According to the text on security weaknesses at the Louvre, which alert network of the Interior Ministry were the museum's alarms connected to on paper?

▶ [Document extract]
=== Section Start ===
A Weak Spot Decades in the Making

The 2025 robbery exposed problems that had been documented long before the thieves struck.

A report from the Cour des Comptes, leaked only days earlier, noted major delays in modernizing the Louvre’s alarm and surveillance systems. In some wings, including the Galerie d’Apollon, cameras still covered barely a third of the rooms.

The Louvre’s budget, about €323 million a year, looks enormous from the outside, yet only a small part goes to physical security.

Nearly two hundred posts in the surveillance staff have been eliminated in the past decade. Guards report being overstretched, with some monitoring multiple rooms at once.

On paper, the Louvre had alarms connected to the Interior Ministry’s RAMSES alert network, but these rely on human verification before intervention.

When the thieves broke the window, the system did trigger, yet the human response took too long. By the time the automatic escalation occurred, the men were already gone.

The pattern echoes what happened in 1976: a small crew exploiting maintenance access, minimal external surveillance, and a delayed reaction from inside. Nearly fifty years apart, the same chain of conditions produced the same result.
=== Section End ===
▶ [Supplied entries]
=== Section Start ===
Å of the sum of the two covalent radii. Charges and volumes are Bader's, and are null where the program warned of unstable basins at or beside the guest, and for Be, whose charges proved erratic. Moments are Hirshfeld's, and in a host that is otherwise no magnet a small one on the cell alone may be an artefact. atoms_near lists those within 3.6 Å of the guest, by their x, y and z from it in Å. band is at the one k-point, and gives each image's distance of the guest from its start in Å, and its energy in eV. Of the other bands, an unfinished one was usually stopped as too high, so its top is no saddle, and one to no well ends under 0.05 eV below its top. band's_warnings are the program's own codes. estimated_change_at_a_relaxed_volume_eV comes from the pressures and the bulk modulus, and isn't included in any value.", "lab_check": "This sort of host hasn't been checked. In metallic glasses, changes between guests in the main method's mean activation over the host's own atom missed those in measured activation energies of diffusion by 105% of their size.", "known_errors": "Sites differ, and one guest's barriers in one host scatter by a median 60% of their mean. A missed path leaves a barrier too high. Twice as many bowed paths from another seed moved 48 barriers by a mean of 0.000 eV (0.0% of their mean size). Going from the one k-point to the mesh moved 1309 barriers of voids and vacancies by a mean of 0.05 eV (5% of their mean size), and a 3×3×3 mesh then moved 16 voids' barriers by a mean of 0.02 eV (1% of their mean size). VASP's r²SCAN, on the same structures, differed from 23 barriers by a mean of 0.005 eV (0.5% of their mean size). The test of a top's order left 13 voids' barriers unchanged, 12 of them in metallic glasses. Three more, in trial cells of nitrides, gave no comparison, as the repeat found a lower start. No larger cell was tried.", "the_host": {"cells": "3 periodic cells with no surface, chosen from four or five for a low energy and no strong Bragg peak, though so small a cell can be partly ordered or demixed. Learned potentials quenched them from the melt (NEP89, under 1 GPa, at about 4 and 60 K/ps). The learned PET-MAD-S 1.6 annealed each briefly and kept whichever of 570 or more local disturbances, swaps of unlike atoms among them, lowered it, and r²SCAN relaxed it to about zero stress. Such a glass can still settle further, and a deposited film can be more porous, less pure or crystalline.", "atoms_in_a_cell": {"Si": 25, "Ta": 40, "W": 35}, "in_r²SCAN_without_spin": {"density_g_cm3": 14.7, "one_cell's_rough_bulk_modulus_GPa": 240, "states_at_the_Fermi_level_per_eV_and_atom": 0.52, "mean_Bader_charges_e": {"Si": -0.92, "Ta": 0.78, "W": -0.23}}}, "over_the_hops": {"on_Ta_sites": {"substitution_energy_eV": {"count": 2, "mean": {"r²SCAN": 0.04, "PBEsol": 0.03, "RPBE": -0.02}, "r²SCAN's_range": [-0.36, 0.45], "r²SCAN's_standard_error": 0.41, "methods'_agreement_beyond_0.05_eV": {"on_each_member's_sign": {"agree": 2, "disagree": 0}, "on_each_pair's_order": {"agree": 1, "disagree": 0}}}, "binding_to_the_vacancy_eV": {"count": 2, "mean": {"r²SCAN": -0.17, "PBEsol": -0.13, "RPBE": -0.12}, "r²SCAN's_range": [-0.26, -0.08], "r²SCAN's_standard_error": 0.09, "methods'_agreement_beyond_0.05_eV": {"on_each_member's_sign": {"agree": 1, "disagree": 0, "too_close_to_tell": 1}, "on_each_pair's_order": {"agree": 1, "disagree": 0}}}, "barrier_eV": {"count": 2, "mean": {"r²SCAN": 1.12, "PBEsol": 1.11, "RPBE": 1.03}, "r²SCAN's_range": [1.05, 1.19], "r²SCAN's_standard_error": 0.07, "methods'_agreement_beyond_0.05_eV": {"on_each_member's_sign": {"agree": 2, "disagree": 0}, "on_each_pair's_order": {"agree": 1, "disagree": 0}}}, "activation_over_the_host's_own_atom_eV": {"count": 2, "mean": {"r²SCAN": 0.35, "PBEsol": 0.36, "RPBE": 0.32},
=== Section End ===
=== Section Start ===
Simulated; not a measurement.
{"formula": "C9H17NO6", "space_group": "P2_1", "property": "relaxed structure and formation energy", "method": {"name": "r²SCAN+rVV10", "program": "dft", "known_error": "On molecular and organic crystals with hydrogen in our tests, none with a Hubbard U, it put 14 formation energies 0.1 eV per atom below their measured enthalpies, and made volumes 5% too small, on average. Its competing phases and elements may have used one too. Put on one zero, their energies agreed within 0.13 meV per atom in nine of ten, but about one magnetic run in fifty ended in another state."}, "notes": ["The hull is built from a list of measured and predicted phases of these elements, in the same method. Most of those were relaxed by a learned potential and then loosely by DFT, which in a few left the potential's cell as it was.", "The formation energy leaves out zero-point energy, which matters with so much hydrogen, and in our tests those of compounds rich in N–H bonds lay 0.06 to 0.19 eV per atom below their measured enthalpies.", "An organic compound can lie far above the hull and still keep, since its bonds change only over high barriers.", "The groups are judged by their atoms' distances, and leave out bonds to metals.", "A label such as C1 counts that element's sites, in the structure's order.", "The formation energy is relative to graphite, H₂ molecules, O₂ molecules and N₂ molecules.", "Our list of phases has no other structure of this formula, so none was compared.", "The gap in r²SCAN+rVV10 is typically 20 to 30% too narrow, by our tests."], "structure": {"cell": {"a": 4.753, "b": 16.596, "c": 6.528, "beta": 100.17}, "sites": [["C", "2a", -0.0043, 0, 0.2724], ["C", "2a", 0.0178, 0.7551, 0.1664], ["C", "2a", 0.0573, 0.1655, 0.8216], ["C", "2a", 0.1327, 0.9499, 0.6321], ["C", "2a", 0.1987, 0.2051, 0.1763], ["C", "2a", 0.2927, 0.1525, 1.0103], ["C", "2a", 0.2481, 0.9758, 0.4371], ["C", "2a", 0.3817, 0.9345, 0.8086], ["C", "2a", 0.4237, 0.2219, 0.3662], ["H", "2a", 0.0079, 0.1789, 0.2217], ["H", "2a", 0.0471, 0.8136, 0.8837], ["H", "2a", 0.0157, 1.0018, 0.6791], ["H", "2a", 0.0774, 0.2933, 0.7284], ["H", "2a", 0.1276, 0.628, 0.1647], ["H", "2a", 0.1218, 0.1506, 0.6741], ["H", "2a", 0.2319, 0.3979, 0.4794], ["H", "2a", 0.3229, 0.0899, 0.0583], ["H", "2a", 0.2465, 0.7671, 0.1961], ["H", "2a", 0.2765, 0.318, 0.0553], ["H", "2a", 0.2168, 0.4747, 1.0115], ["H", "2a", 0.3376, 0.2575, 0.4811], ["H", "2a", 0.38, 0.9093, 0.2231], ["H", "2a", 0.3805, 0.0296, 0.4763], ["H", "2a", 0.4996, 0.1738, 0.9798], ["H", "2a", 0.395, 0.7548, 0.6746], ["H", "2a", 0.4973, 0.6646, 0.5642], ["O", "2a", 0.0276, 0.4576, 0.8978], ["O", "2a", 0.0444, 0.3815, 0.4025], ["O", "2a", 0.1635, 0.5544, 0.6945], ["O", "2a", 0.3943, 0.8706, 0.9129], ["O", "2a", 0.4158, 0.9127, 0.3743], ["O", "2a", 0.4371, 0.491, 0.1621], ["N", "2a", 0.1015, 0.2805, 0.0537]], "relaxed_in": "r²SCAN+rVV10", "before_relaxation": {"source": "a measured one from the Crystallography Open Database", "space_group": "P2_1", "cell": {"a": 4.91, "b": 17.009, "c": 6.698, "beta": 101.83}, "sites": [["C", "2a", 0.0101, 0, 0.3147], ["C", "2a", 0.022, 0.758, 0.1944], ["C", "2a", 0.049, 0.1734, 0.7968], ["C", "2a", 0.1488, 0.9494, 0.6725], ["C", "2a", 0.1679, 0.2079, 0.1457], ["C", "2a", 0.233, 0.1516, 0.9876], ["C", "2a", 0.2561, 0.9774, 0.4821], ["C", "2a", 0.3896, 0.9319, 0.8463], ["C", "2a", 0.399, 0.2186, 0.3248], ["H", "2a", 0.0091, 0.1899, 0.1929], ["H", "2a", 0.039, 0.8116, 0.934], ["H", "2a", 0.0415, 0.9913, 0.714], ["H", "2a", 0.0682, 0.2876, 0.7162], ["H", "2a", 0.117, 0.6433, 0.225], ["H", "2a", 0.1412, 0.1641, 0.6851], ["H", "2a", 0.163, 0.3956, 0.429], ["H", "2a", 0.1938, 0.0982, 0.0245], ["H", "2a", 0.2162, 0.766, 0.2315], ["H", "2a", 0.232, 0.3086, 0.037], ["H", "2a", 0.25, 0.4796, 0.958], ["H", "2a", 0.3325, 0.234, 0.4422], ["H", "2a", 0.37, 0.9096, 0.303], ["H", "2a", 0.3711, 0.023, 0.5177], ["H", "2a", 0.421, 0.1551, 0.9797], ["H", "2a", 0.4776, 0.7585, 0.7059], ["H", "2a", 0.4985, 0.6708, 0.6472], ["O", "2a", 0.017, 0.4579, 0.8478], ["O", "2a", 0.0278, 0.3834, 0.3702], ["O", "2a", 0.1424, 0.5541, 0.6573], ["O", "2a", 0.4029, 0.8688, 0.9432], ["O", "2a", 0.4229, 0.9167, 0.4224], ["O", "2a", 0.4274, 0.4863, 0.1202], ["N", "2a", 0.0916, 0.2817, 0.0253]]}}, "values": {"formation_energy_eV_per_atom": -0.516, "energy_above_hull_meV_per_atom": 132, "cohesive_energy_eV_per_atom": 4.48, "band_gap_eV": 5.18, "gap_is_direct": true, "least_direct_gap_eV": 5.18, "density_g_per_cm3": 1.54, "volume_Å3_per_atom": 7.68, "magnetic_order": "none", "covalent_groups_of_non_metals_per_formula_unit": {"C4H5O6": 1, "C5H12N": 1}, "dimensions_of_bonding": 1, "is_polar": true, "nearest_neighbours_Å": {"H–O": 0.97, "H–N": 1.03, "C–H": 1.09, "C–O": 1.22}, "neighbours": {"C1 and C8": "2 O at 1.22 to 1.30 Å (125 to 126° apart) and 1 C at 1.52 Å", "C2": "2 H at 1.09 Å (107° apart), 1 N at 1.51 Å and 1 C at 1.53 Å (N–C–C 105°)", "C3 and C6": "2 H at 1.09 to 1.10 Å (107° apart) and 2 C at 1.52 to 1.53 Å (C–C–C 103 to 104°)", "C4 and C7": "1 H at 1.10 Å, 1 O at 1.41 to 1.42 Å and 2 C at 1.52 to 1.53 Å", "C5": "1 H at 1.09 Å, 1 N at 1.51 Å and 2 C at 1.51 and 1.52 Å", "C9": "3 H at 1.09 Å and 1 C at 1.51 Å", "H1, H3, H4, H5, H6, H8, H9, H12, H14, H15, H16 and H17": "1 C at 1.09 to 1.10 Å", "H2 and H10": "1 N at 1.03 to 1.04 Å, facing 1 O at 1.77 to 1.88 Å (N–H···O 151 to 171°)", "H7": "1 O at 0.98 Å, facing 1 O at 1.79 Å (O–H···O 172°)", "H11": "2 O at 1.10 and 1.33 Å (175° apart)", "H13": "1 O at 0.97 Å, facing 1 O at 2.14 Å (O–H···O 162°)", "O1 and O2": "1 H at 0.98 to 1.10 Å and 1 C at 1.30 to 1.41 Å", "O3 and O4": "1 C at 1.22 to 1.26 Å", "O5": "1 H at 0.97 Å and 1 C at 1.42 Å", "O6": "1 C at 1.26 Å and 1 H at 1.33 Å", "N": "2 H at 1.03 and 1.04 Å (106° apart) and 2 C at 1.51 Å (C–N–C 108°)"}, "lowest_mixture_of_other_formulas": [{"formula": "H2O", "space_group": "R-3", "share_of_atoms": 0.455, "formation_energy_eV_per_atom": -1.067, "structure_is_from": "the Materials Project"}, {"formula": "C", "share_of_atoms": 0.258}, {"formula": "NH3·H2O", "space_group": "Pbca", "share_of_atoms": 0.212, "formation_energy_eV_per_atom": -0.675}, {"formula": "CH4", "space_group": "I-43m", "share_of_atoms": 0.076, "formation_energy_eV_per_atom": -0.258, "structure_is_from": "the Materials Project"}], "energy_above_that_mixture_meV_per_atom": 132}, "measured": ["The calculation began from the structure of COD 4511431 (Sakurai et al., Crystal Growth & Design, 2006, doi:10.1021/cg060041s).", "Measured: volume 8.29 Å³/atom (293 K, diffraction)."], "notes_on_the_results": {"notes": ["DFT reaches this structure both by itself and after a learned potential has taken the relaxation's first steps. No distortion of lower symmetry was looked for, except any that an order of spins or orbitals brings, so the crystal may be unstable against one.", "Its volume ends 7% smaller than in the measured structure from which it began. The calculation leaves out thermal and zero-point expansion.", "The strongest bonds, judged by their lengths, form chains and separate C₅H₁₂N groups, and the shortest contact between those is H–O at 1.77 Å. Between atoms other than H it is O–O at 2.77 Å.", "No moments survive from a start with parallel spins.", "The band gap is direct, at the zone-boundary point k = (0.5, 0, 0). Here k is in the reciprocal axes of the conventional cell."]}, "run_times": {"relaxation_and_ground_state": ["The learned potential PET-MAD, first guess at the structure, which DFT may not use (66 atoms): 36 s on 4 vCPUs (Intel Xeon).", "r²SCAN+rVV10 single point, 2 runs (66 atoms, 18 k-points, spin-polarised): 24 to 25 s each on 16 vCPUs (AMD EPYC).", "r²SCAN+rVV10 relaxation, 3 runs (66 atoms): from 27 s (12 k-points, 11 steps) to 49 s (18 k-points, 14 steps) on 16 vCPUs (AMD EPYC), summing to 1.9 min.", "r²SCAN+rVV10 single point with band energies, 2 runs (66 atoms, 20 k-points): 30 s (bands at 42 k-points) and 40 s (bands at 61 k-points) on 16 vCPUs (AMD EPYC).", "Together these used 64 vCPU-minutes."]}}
=== Section End ===
▶ [Worked solution] The RAMSES alert network.